> _What the task requires_:
From the article on Hagg-Sauer Hall, list the four places whose renovations are expected to be completed by Fall 2020.

> _Exercise passage_:
=== Begin Enclosure ===

Farewell to Hagg-Sauer

By: News Director Larissa Donovan

BEMIDJI– Bemidji State University held a retirement reception for Hagg-Sauer Hall yesterday afternoon.

The ceremony honored the 750 faculty that have had offices in the building in its nearly 50-year history. The ceremony also honored the namesakes of the building, Dr. Harold T. Hagg, hired in 1936 and spent 40 years as a history professor, and Dr. Philip R. Sauer, hired in 1937 as an English professor.

The building was completed in 1970, and has poor handicap accessibility, as well as numerous water issues in the full basement with its close proximity to Lake Bemidji. The basement water seepage has contributed to more than $9 million in deferred maintenance.

Dr. Faith Hensrud spoke on how the upcoming new building has been a plan of the University for nearly twenty years, having been in the University’s improvement plan since the mid-2000s.

The new Hagg-Sauer Hall project, scheduled to begin this summer, received over $22 million from the state legislature last year. The razing of the old 82,000 square foot Hagg-Sauer will take place mid-June to mid-July.

The new, state-of-the-art facility is expected to break ground in mid-August of this year, and is expected to be about 27,700 square feet, to be completed by Fall 2020.

New Hagg-Sauer will be two stories, and will feature flexible learning spaces and an energy-efficient design with extensive windows overlooking Lake Bemidji.

Faculty spaces will be moved to four other buildings, as the new Hagg-Sauer will not house any faculty offices. Renovations to Bensen, Sattgast, the A.C. Clark Library and Bangsberg Halls are expected to be completed by Fall 2020, as well.

Dr. Faith Hensrud accepts the plaque from two Physical Plant staffers for the Arthur O. Lee Lecture Hall to keep it safe until the new lecture hall is built.

=== End Enclosure ===

> _Data extracts_:

=== Begin Enclosure ===

Crystal	Space group	System	Method	Remark	Result
tetragonal MoTa3	#129	(001) surface, slab thickness = 13.0 Å	HSE	doubtful: it includes the strain energy of another functional's geometry	surface energy 2.75 J/m²
LiTlHgTe2	C2/m	-	r²SCAN	-	volume 31.6 Å³ per atom
orthorhombic NiPt3AgFe5	#25	-	HISS	doubtful: it includes the strain energy of another functional's geometry	energy of mixing from Fe5Pt4Ni and Fe5Ag4Ni in the Pmmm structure -35.21 meV/atom
cubic AlFe2Mo	#225	(110) surface, slab thickness = 4.1 Å	PET-OMat-S (machine-learned potential)	not the ground state	surface energy 2.22 J/m²
tetragonal Cu3SbSe4	#121	substitutional bismuth on the antimony site, 1/4 substitution	BEEF-vdW	-	density of states within about 0.4 eV of the Fermi level 0.511 states/eV per atom
SrAu2SnS4	I222	(100) surface, 6.5 Å film	r²SCAN	-	mean distance to the nearest neighbour 2.400 Å; distance between the film's outermost nuclei 6.626 Å; shortest distance between two atoms 2.286 Å
hexagonal CuPtBa2Sb2	#187	neutral copper vacancy, 24-site supercell	GGA-PBEsol	-	density of states within about 0.4 eV of the Fermi level 0.481 states/eV per atom
orthorhombic Ru3IrO8	#71	-	MACE-MPA-0 (machine-learned potential)	-	volume 11.0 Å³ per atom
trigonal VMoSe2Te2	#156	-	HSEsol	-	largest spin moment on one atom 1.290 μB
Ti4MnSe8	I-4m2	neutral H interstitial, 26-atom cell, from the pure elements	GGA-PBEsol	-	formation energy 0.24 eV
hexagonal SnMn4Sb3	#187	neutral manganese vacancy (next to 2 Mn and 6 Sb), 32-site supercell	GGA-PBEsol	-	mean outward shift of the defect site's first shell of neighbours -0.045 Å; largest shift of a host atom 0.068 Å
monoclinic Cs2GeSeTe	#11	(010) surface, slab thickness = 8.8 Å	HSE	-	ionization energy 3.46 eV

=== End Enclosure ===

> _Problem solution_:
- Bensen
- Sattgast
- the A.C. Clark Library
- Bangsberg